The Old Right (traditionalists and libertarians) considered itself a Remnant (borrowed from the Prophet Isaiah). Now, according to Nash, there’s a "conservative conglomerate," yet "even as conservatives escaped the wilderness for the promised land inside the Beltway" the culture has turned away from what conservatives desire and thus, right-wing sectarianism was born - neocons, paleoncons, social conservatives, Big Government conservatives, compassionate conservatives, and so on ...

The Noble Lie

The weak thread that held these factions together for as long as it did was anti-Communism - or more specifically, war. But the thread was broken on November 9, 1989, the day the Berlin Wall fell, and with it the anti-Communism that held the conservative movement together. So without communism to define itself against, the Right sought new enemies around which to coalesce.

yokna7
05-17-2010, 09:01 PM
The CL hit the nail on the head. thanks for posting.

Anti Federalist
05-17-2010, 09:10 PM
Traditionalist conservatives have more in common with libertarians than they do with modern "neo" conservatism, and that's why they've been swept under the table.

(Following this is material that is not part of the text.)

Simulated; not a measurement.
{"formula": "BaAg4In4", "space_group": "P4_2/nmc", "property": "orbital make-up of the electronic states", "method": {"name": "r²SCAN, with Löwdin's projections of the states", "program": "our DFT code", "known_error": "In our tests on 61 crystals, our DFT code and VASP agreed within 0.05 eV on a centre and 1 point on a share nine times in ten, but another choice of orbitals often changes a share by 10 to 60% of itself, and typically moves a centre by 0.1 eV, or by 0.3 for an early metal's d and 0.7 for a metal's p."}, "notes": ["Our DFT code projects the states on free atoms' orbitals, made orthogonal by Löwdin's method, and our own script averages over energy, so counts and shares are approximate.", "A shell's centre is the mean energy of the middle 80% of its filled states, over all its element's atoms, and its marks are the means around their 10% and 90% points. Its count includes its share of the bonds, so a formally empty shell has one too.", "Energies are from the Fermi level, and states are counted down to −12 eV, or −17 for Ba 5p, In 5s and In 5p. A shell may have gaps between its marks, so its centre is a mean and needn't be a level. Weight in a distant band can pull a mark far out, and the centre too.", "Densities of states are of both spins, and are converged to about 5%, except beside narrow peaks and in dips. Those at the Fermi level are averaged over about 0.1 eV, so beside a steep edge they take in its tail.", "The rest of the states lies in shells that aren't named, such as most elements' outer s, or in no orbital, as between the atoms. Most metals' empty p shells aren't projected on, so their neighbours' counts and shares take in part of that weight.", "The empty d shell of Ba is projected on for the shares, and not for the counts.", "The d shell of Ba is wide enough to take in part of the neighbours' states, so its weight at the Fermi level can be too high.", "These states are calculated without spin–orbit coupling, which would split Ba 5p and In 5p."], "values": {"filled_shells": {"Ba 5p": {"electrons_per_atom": 6.0, "centre_eV": -14.14, "lower_mark_eV": -14.2, "upper_mark_eV": -14.1}, "Ag 4d": {"electrons_per_atom": 9.8, "centre_eV": -5.16, "lower_mark_eV": -6.0, "upper_mark_eV": -4.4}, "In 5s": {"electrons_per_atom": 1.3, "centre_eV": -5.57, "lower_mark_eV": -8.1, "upper_mark_eV": -1.4}, "In 5p": {"electrons_per_atom": 2.4, "centre_eV": -2.72, "lower_mark_eV": -6.6, "upper_mark_eV": -0.4}}, "states_at_the_fermi_level_per_eV_per_atom": 0.41, "mean_states_per_eV_per_atom_in_ranges_from_the_fermi_level": {"−1.5 to 0 eV": 0.4, "−0.3 to 0 eV": 0.47, "0 to 0.3 eV": 0.42, "0 to 1.5 eV": 0.31}, "shares_at_the_fermi_level_percent": {"In 5p": 55, "Ba 5d": 18, "In 5s": 10, "Ag 4d": 6, "the rest": 11}, "states_at_the_fermi_level_per_eV_per_atom_of_its_element": {"Ba 5d": 0.66, "Ag 4d": 0.053, "In 5s": 0.09, "In 5p": 0.5}}, "structure": {"origin_choice": 2, "cell": {"a": 6.796, "c": 9.572}, "sites": [["Ba", "2a", 0.75, 0.25, 0.75], ["Ag", "8g", 0.25, 0.0458, 0.5667], ["In", "8g", 0.25, 0.0177, 0.8605]], "relaxed_in": "r²SCAN", "starting_structure": "a calculated one from the Alexandria database"}, "ground_state": {"method": "r²SCAN", "program": "our DFT code", "energy_above_hull_meV_per_atom": 60, "magnetic_order": "none"}, "notes_on_the_results": {"notes": ["Within 1.5 eV of the Fermi level the density of states, per eV and atom and averaged over about 0.1 eV, is highest (0.47) at −0.20 eV. It stays above half of that from −2.33 to +0.68 eV, which reaches beyond those 1.5 eV. Within 1.5 eV of the Fermi level it is lowest (0.18) at +1.00 eV."]}, "run_times": {"this_property": ["Our DFT code, r²SCAN single point with density of states, 2 runs (18 atoms, 144 k-points, 700-point k-mesh for the density of states): 73 to 84 s each on 16 vCPUs (Intel Xeon).", "Of these, the runs added for the analysis of the shells (methods run: r²SCAN) used 22 vCPU-minutes.", "Of these, the runs added for the analysis of the Fermi level (methods run: r²SCAN) used 19 vCPU-minutes.", "A calculation may also rest on runs that weren't added for it."]}}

"Active" government and authoritarian power have become the new mantras of the the right. Antiwar and anti-statism has officially been replaced with the legislation of morality and Wilsonian-internationalism.

What goes by the name of conservatism today, is a new authoritarian movement - a strain of the progressivism it claims to object. It has successfully killed the traditional conservative movement, and has no viable claim to a tradition of its own.

Conservatism is dead.

Couldn't agree more.

Nice read, thanks Cowlesy.

AuH20
05-17-2010, 09:15 PM
Traditionalists are technically paleocons. I consider Kirk the intellectual father of paleoconservativism.

bunklocoempire
05-17-2010, 09:50 PM
Very good! Thank you.:)

I'll be sharing this with many.

What constantly amazes me is the obvious underlying cowardice of the neocons/supporters vs. the courage of the Traditionalists. Neocons and their supporters thump their chests and send government to do their bidding, while Traditionalists do not thump their chests and send no one in their place.

Yet which one is painted as strong/brave while the other is painted as weak/cowardly? :rolleyes::mad: What a mind job.